Problem to solve
List every court case cited in the fee ruling under a full case name containing "v."

Reading passage
* * *
An attorney should exercise proper "billing judgment" and exclude those hours that would be unreasonable to bill a client or opposing counsel. Duckworth v. Whisenant, 97 F.3d 1393, 1397 (11th Cir. 1996) (citing Norman, 836 F.2d at 1301). "The fee opponent then has the burden of pointing out with specificity which hours should be deducted." Ottavio v. Nautilus Ins. Co., 717 F.Supp.2d 1259, 1265 (M.D. Fla. 2010) (internal quotations omitted) (citing Norman, 836 F.2d at 1301); Centex-Rooney Constr. Co., Inc. v. Martin Cty., 725 So.2d 1255, 1259 (Fla. 4th DCA 1999)). The Court will address each of NCS's fee challenges, recommending fee adjustments as appropriate. Having conducted a thorough review of Plaintiffs' counsel's timesheets, the Court recommends the remainder of the billed hours requested are reasonable.

a. Time incurred against all or other Defendants

NCS argues that as a matter of law, Plaintiffs cannot recover fees and costs incurred pursuing claims against the other Defendants, identifying over 100 such billing entries in Plaintiffs' counsel's records. See Doc. 92 at 4-5; Doc. 92-1. NCS also asserts fees and costs purportedly expended on common tasks should be prorated equally amongst the four Defendants, assuming Plaintiffs recovered fees and costs from Equifax, Experian and Transunion through their settlement agreements. See Doc. 92 at 5; Doc. 92-1. Plaintiffs retort that NCS's Offer of Judgment stated NCS would pay "reasonable attorney's fees and costs incurred by Plaintiffs in the above-captioned action." Doc. 95 at 1-2 (quoting Doc. 75-1). Because offers of judgment must be construed against the drafter, Plaintiffs assert the Offer should be interpreted to entitle Plaintiffs to all fees and costs incurred in this case, not just those incurred against NCS. Id. at 2 (citing Util. Automation 2000, Inc. v. Choctawhatchee Elec. Coop., Inc., 298 F.3d 1238, 1244 (11th Cir. 2002)). Further, Plaintiffs contend there is no indication Plaintiffs received anything from the other Defendants, and fees need not always be apportioned. See id. at 2-3 (citing Council for Periodical Distribs. Assocs. v. Evans, 827 F.2d 1483, 1487 (11th Cir. 1987)).

Plaintiffs have the more persuasive argument here. Although NCS claims Plaintiffs cannot recover fees and costs incurred against other Defendants "as a matter of law," NCS cites no legal authority to support this contention. See Doc. 92 at 4-5. Nor does NCS cite any authority to support that fees and costs expended on common tasks should be apportioned amongst Defendants. See Doc. 92 at 5. As Plaintiffs note, the Eleventh Circuit has made clear "fees must not always, or even usually, be apportioned." Council for Periodical Distribs. Assocs., 827 F.2d at 1487. As NCS was largely responsible for the claims in this case, the Court finds any apportionment or proration of the fees unnecessary. See id. at 1488; see generally Doc. 1. And most importantly, the language of NCS's Offer of Judgment does not limit its payment of attorneys' fees and costs to those incurred against it. See Doc. 75-1 at 2. Because any ambiguity as to NCS's Offer of Judgment must be interpreted against NCS as the drafter, the Court interprets NCS's Offer of Judgment to include an offer to pay all reasonable attorneys' fees and costs incurred by Plaintiffs in the case, not just those incurred against NCS. See Doc. 95 at 2; Util. Automation 2000, 298 F.3d at 1244. Thus, the Court recommends the fees and costs attributable to all or other Defendants need not be apportioned or prorated.
* * *
Data section

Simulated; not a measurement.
{"material": "P4₁32 Ta₃Al₂C(100) on I4/mmm SrO₂(001)", "family": "metals on semiconductors and insulators", "design": {"substrate": "SrO2", "film": "Ta3Al2C", "fit": 1}, "method": "One abrupt interface between two stoichiometric slabs in vacuum, at 0 K, with the film strained to the substrate. Indices are on the axes of each space group's standard setting. Each crystal was relaxed beforehand in r²SCAN+rVV10 in VASP. The learned potential PET-MAD ranked its faces and endings, and with D3 chose the arrangement, and but for magnetic metals and some other magnets set the film's thinning and inner displacements and each slab's far face, which DFT holds as they are. r²SCAN+rVV10 in our DFT code (PAW, 480 eV, dipole correction) relaxed up to 6 Å on each side of the interface, and the same atoms of each slab alone, for up to three pairs of endings. The values are those of the pair with the highest work of separation less the cost of its two cuts, which is the potential's less what the bare slabs gain in DFT. Band edges are those of the unstrained bulk crystals in HSE06, plus any spin–orbit shift from r²SCAN in VASP, lined up by the atoms' potentials in each slab's middle, and followed to the interface along any field there.", "check_against_measurements": {"summary": "The barriers were compared with published measurements on 249 pairs, whatever face was measured and with a pair's two barriers related by its measured gap, and were 0.45 eV off for electrons and 0.53 for holes (root mean square), with the largest misses on wide gaps. Their differences between two substrates under one metal beat predicting none, though for electrons only narrowly without the gaps of over 5 eV, but those between two metals on one substrate didn't: they were 0.44 eV off against 0.38, though 70% of those measured at 0.2 eV or more had the right sign. The works were compared with those of 62 pairs, mostly from liquid drops on ceramics or glass and then raised by 28% (the median by which the solid metals' calculated surface energies exceed their liquids' measured surface tensions), and were 0.76 J/m² too high on average, most of all on nitrides, SiC and diamond, and their differences were worse than predicting none (1.04 against 0.54 J/m²). The dipole is unchecked. Where two metals' barriers were calculated to differ by 0.65 eV or more, the measured difference was typically a third of that, so a ranking of metals is the calculation's, and may not hold in real contacts. The 25 electron barriers that were calculated at 0.6 eV or less, with 1.5 eV or more for holes, were 0.5 eV too low on average. About a fifth of the library was added after this comparison: most of its magnets, ordered alloys and semimetals, every crystal of over 24 atoms, and those with Pr, Nd or a noble gas. Eleven electron barriers with those metals, seven of them Cr's, were then 0.77 eV off, or 0.43 without Cr on BN, which was 2.2 eV too low. Three more were stopped unfinished.", "properties": {"electron barrier": {"bar": "missed, with an error in a change of substrate of 0.63 eV, against a bar of 0.40 and 1.31 for predicting no change", "least_change_taken_as_resolved": "0.65 eV"}, "hole barrier": {"bar": "missed, with an error in a change of substrate of 0.80 eV, against a bar of 0.40 and 1.71 for predicting no change", "least_change_taken_as_resolved": "0.8 eV"}}, "failed": {"a barrier's change between two metals on one substrate": "an error of 0.44 eV, against a bar of 0.40 and 0.38 for predicting no change", "work of separation": "an error in a change of 1.04 J/m², against a bar of 0.45 and 0.54 for predicting no change"}}, "known_limit": "Against measurements of liquid metals on crystals with a gap, this method's works of separation did worse than predicting no change. They are those of ideal, clean faces, and can be many times the measured ones, above all on diamond, SiC and nitrides. Our DFT code often warns that a k-mesh, which is shifted off Γ, lacks the crystal's symmetry. For 107 bulk crystals with that warning, the HSE06 gaps were within 0.1 eV of VASP's. Its effect on the slabs is untested.", "warnings": ["Nothing tests how far the two crystals would react in time, or whether this interface could be grown. Other faces, endings or oxygen contents can give very different values."], "caution": "Some of these results are doubtful; see the notes after them.", "substrate": {"formula": "SrO2", "space_group": "I4/mmm", "lattice_lengths_A": [3.532, 3.532, 6.64], "face": "(001)", "cells_in_the_ending": 1, "outer_planes_before_relaxing": "O, Sr at 0.7 Å, O at 1.5 Å", "on_the_relaxed_bare_face": "each element's outermost atom lies at a depth of 0.0 Å for O and 0.8 Å for Sr", "hse06_gap_eV": 4.7, "r2scan_rvv10_gap_without_spin_orbit_coupling_eV": 3.46, "spin_orbit_coupling_included": true, "bare_ionisation_energy_eV": 5.97, "bare_electron_affinity_eV": 1.27}, "film": {"formula": "Ta3Al2C", "space_group": "P4_132", "lattice_lengths_A": [7.043, 7.043, 7.043], "face": "(100)", "cells_in_the_ending": 1, "outer_planes_before_relaxing": "TaAl, TaAl at 0.9 Å, TaC at 1.4 Å, TaAl at 1.8 Å", "on_the_relaxed_bare_face": "each element's outermost atom lies at a depth of 0.0 Å for Al, 0.3 Å for Ta and 1.2 Å for C", "note": "The lattice lengths are the unstrained crystal's, and the bare levels the strained film's.", "bare_work_function_eV": 4.27}, "fit": "1 cell of Ta₃Al₂C(100) on 4 of SrO₂(001), with [001] along [100], in 49.9 Å² and 114 atoms; the film is strained by +0.3% and +0.3% in the plane and −0.1% along its normal", "values": {"electron_barrier_eV": 1.15, "hole_barrier_eV": 3.56, "work_of_separation_J_per_m2": 6.86, "shortest_distance_across_A": 1.73, "interface_dipole_eV": 1.86}, "standard_errors": {}, "definitions": {"electron_barrier_eV": "The substrate's conduction edge less the Fermi level.", "hole_barrier_eV": "The Fermi level less the substrate's valence edge.", "work_of_separation_J_per_m2": "The energy to part the interface into two relaxed slabs, with the film still strained.", "shortest_distance_across_A": "The shortest distance between an atom of the substrate and one of the film.", "interface_dipole_eV": "How far joining raises the film's levels against the substrate's, from where a common vacuum level puts them."}, "search": ["the learned potential PET-MAD, with D3's dispersion, relaxed 30 placings of 3 pairs of endings, and has a work of separation of 6.63 J/m² for this one", "SrO₂ ends, before relaxing and in one cell of its face, in O, Sr at 0.7 Å, O at 1.5 Å", "Ta₃Al₂C ends, before relaxing and in one cell of its face, in TaAl, TaAl at 0.9 Å, TaC at 1.4 Å, TaAl at 1.8 Å", "Ta₃Al₂C is chiral, and the search may have laid it in either hand"], "other_endings": ["in the same DFT with Ta₃Al₂C ending in TaAl, TaC at 0.6 Å, TaAl at 1.0 Å, TaAl at 1.8 Å, which ranks 0.40 J/m² behind: electron barrier 2.54 eV, hole barrier 2.17 eV, dipole +0.29 eV and work of separation 6.51 J/m², with a bare work function of 4.09 eV for Ta₃Al₂C and Al–O nearest across (its joined cell's furthest atom, of O, moved 3.13 Å; less sure, for a rearranged joined cell and the start of a reaction or of mixing)"], "bonding": "shortest distance across 1.73 Å (Al–O, the film's atom first); contacts within 1.17 times their covalent radii and 0.7 Å of both atoms' shortest: Al–O 14.0 per nm² at 1.73–2.00 Å, Ta–O 14.0 per nm² at 1.97–2.34 Å", "structure": {"cell_A": [[7.063, 0.0, 0.0], [0.0, 7.063, 0.0], [0.0, 0.0, 44.8]], "symbols": "O Sr O O Sr O O Sr O O Sr O O Sr O O Sr O O Sr O O Sr O O Sr O O Sr O O Sr O O Sr O O Sr O O Sr O O Sr O O Sr O O Sr O O Sr O O Sr O O Sr O O Sr O O Sr O O Sr O O Sr O Ta C Al Ta Ta Al Ta C Al Ta Ta Al Ta C Al Ta Ta Al Ta C Al Ta Ta Al Ta C Al Ta Ta Al Ta C Al Ta Ta Al Ta C Al Ta Ta Al", "substrate_atoms": 72, "positions_from_the_learned_potential_A": [[3.53, 3.52, 6.71], [1.76, 1.76, 7.51], [3.53, 3.53, 8.22], [1.76, 1.77, 10.07], [7.06, 0.0, 10.82], [1.77, 1.77, 11.56], [0.0, 0.0, 13.38], [1.77, 1.77, 14.13], [0.0, 0.0, 14.88], [1.77, 1.77, 16.7], [0.0, 0.0, 17.45], [1.77, 1.77, 18.2], [0.0, 0.0, 20.02], [1.78, 1.77, 20.56], [7.05, 0.14, 21.48], [1.74, 1.68, 24.68], [7.03, 7.0, 23.78], [2.56, 5.02, 26.15], [3.53, 7.06, 6.71], [1.76, 5.29, 7.51], [3.53, 7.06, 8.22], [1.76, 5.3, 10.07], [7.06, 3.53, 10.82], [1.77, 5.3, 11.56], [0.0, 3.53, 13.38], [1.77, 5.3, 14.13], [0.0, 3.53, 14.88], [1.77, 5.3, 16.7], [0.0, 3.53, 17.45], [1.77, 5.3, 18.2], [0.0, 3.53, 20.02], [1.8, 5.29, 20.86], [0.04, 3.42, 21.5], [1.78, 5.35, 23.35], [0.2, 3.71, 23.87], [3.46, 0.51, 26.4], [7.06, 3.52, 6.71], [5.29, 1.76, 7.51], [7.06, 3.53, 8.22], [5.29, 1.77, 10.07], [3.53, 0.0, 10.82], [5.3, 1.77, 11.56], [3.53, 0.0, 13.38], [5.3, 1.77, 14.13], [3.53, 0.0, 14.88], [5.3, 1.77, 16.7], [3.53, 0.0, 17.45], [5.3, 1.77, 18.2], [3.53, 0.0, 20.02], [5.29, 1.8, 20.66], [3.59, 0.11, 21.52], [5.46, 1.98, 24.23], [3.5, 6.89, 23.98], [4.57, 2.79, 26.81], [7.06, 7.06, 6.71], [5.29, 5.29, 7.51], [7.06, 7.06, 8.22], [5.29, 5.3, 10.07], [3.53, 3.53, 10.82], [5.3, 5.3, 11.56], [3.53, 3.53, 13.38], [5.3, 5.3, 14.13], [3.53, 3.53, 14.88], [5.3, 5.3, 16.7], [3.53, 3.53, 17.45], [5.3, 5.3, 18.2], [3.53, 3.53, 20.02], [5.29, 5.28, 20.84], [3.52, 3.43, 21.53], [5.31, 5.3, 23.66], [3.63, 3.58, 24.29], [6.75, 0.27, 26.12], [6.87, 0.19, 38.09], [4.15, 4.33, 38.04], [2.41, 1.34, 37.99], [4.95, 2.46, 37.86], [4.4, 6.21, 37.27], [7.04, 4.68, 37.15], [2.75, 3.85, 36.53], [5.64, 0.86, 36.59], [1.73, 6.53, 36.21], [0.32, 2.1, 36.08], [3.91, 1.44, 35.42], [5.3, 4.04, 35.26], [6.2, 6.72, 34.86], [2.11, 2.6, 34.87], [3.51, 5.79, 34.48], [0.91, 4.39, 34.29], [1.54, 0.88, 33.66], [6.03, 2.25, 33.49], [3.31, 3.21, 33.11], [0.35, 6.17, 33.12], [4.27, 0.5, 32.73], [5.65, 4.97, 32.55], [2.12, 5.62, 31.92], [0.74, 3.02, 31.75], [6.83, 0.29, 31.34], [3.9, 4.42, 31.37], [2.49, 1.25, 30.97], [5.09, 2.66, 30.79], [4.41, 6.15, 30.12], [7.03, 4.78, 30.01], [2.65, 3.81, 29.68], [5.6, 0.85, 29.61], [1.77, 6.53, 29.2], [0.27, 2.08, 29.11], [3.92, 1.59, 28.35], [5.43, 4.01, 28.05], [6.37, 6.66, 28.03], [2.07, 2.64, 27.94], [3.63, 5.95, 27.32], [1.16, 4.4, 27.33], [1.55, 1.17, 26.58], [5.9, 1.87, 26.06]], "relaxed_positions_A": [[3.53, 3.52, 6.71], [1.76, 1.76, 7.51], [3.53, 3.53, 8.22], [1.76, 1.77, 10.07], [7.06, 0.0, 10.82], [1.77, 1.77, 11.56], [0.0, 0.0, 13.38], [1.77, 1.77, 14.13], [0.0, 0.0, 14.88], [1.77, 1.77, 16.7], [0.0, 0.0, 17.45], [1.77, 1.77, 18.2], [0.0, 0.0, 20.02], [1.77, 1.78, 20.6], [7.08, 0.13, 21.49], [1.86, 1.8, 24.4], [7.09, 6.93, 23.84], [3.13, 5.5, 26.0], [3.53, 7.06, 6.71], [1.76, 5.29, 7.51], [3.53, 7.06, 8.22], [1.76, 5.3, 10.07], [7.06, 3.53, 10.82], [1.77, 5.3, 11.56], [0.0, 3.53, 13.38], [1.77, 5.3, 14.13], [0.0, 3.53, 14.88], [1.77, 5.3, 16.7], [0.0, 3.53, 17.45], [1.77, 5.3, 18.2], [0.0, 3.53, 20.02], [1.77, 5.28, 20.88], [-0.0, 3.4, 21.5], [1.73, 5.28, 23.33], [0.03, 3.63, 23.94], [3.73, 0.98, 26.28], [7.06, 3.52, 6.71], [5.29, 1.76, 7.51], [7.06, 3.53, 8.22], [5.29, 1.77, 10.07], [3.53, 0.0, 10.82], [5.3, 1.77, 11.56], [3.53, 0.0, 13.38], [5.3, 1.77, 14.13], [3.53, 0.0, 14.88], [5.3, 1.77, 16.7], [3.53, 0.0, 17.45], [5.3, 1.77, 18.2], [3.53, 0.0, 20.02], [5.28, 1.77, 20.68], [3.52, 0.11, 21.5], [5.27, 1.78, 24.06], [3.49, 6.96, 23.89], [5.22, 3.12, 26.7], [7.06, 7.06, 6.71], [5.29, 5.29, 7.51], [7.06, 7.06, 8.22], [5.29, 5.3, 10.07], [3.53, 3.53, 10.82], [5.3, 5.3, 11.56], [3.53, 3.53, 13.38], [5.3, 5.3, 14.13], [3.53, 3.53, 14.88], [5.3, 5.3, 16.7], [3.53, 3.53, 17.45], [5.3, 5.3, 18.2], [3.53, 3.53, 20.02], [5.29, 5.28, 20.93], [3.52, 3.42, 21.51], [5.33, 5.31, 23.42], [3.54, 3.76, 24.12], [7.01, 1.05, 26.0], [7.42, 0.59, 38.0], [4.7, 4.73, 37.95], [2.95, 1.74, 37.9], [5.5, 2.86, 37.77], [4.94, 6.61, 37.18], [7.59, 5.08, 37.06], [3.29, 4.25, 36.43], [6.18, 1.26, 36.5], [2.28, 6.93, 36.12], [0.87, 2.5, 35.99], [4.46, 1.84, 35.33], [5.84, 4.44, 35.17], [6.75, 7.12, 34.77], [2.65, 3.0, 34.78], [4.06, 6.19, 34.39], [1.45, 4.79, 34.2], [2.09, 1.28, 33.57], [6.58, 2.65, 33.4], [3.86, 3.61, 33.02], [0.89, 6.57, 33.03], [4.81, 0.9, 32.64], [6.19, 5.37, 32.46], [2.67, 6.01, 31.84], [1.28, 3.43, 31.66], [7.37, 0.67, 31.23], [4.48, 4.81, 31.26], [3.04, 1.65, 30.9], [5.61, 3.0, 30.66], [4.96, 6.57, 30.02], [7.54, 5.16, 29.85], [3.21, 4.24, 29.6], [6.18, 1.32, 29.39], [2.28, 6.95, 29.1], [0.95, 2.48, 29.07], [4.25, 1.92, 28.36], [6.05, 4.3, 27.8], [6.85, 7.1, 27.85], [2.66, 3.14, 27.8], [4.18, 6.34, 27.23], [1.7, 4.79, 27.17], [1.8, 1.75, 26.42], [5.36, 1.65, 25.79]], "largest_force_eV_per_A": 0.046}, "notes_on_the_results": {"warnings": ["The joined cell has rearranged, moving an atom of O in SrO₂ by 4.1 Å and an atom of Al in Ta₃Al₂C by 1.7 Å, and another search could end elsewhere.", "The crystals have begun to react or mix, and the values include that. These atoms have lost at least half of their shortest bonds to their own crystal, and are bonded to the other: 1 O of SrO₂ (from O to Ta) and 5 O of SrO₂ (from O to Al)."]}, "run_times": ["structure search with the learned potential PET-MAD and D3 (114 atoms): 471 s on 16 vCPUs (AMD EPYC).", "r²SCAN+rVV10 potentials and edges of a bulk crystal in our DFT code (3 atoms): 7 s on 16 vCPUs (Intel Xeon).", "HSE06 band edges of a bulk crystal in our DFT code (3 atoms): 8 s on 16 vCPUs (Intel Xeon).", "r²SCAN+rVV10 relaxation of a slab in our DFT code, 6 runs (42 to 114 atoms): 50 to 759 s each on 16 vCPUs (Intel Xeon).", "r²SCAN+rVV10 single point of a slab in our DFT code, 5 runs (42 to 114 atoms): 48 to 602 s each on 16 vCPUs (Intel Xeon)."]}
* * *
Task output
- Duckworth v. Whisenant
- Ottavio v. Nautilus Ins. Co.
- Centex-Rooney Constr. Co., Inc. v. Martin Cty.
- Util. Automation 2000, Inc. v. Choctawhatchee Elec. Coop., Inc.
- Council for Periodical Distribs. Assocs. v. Evans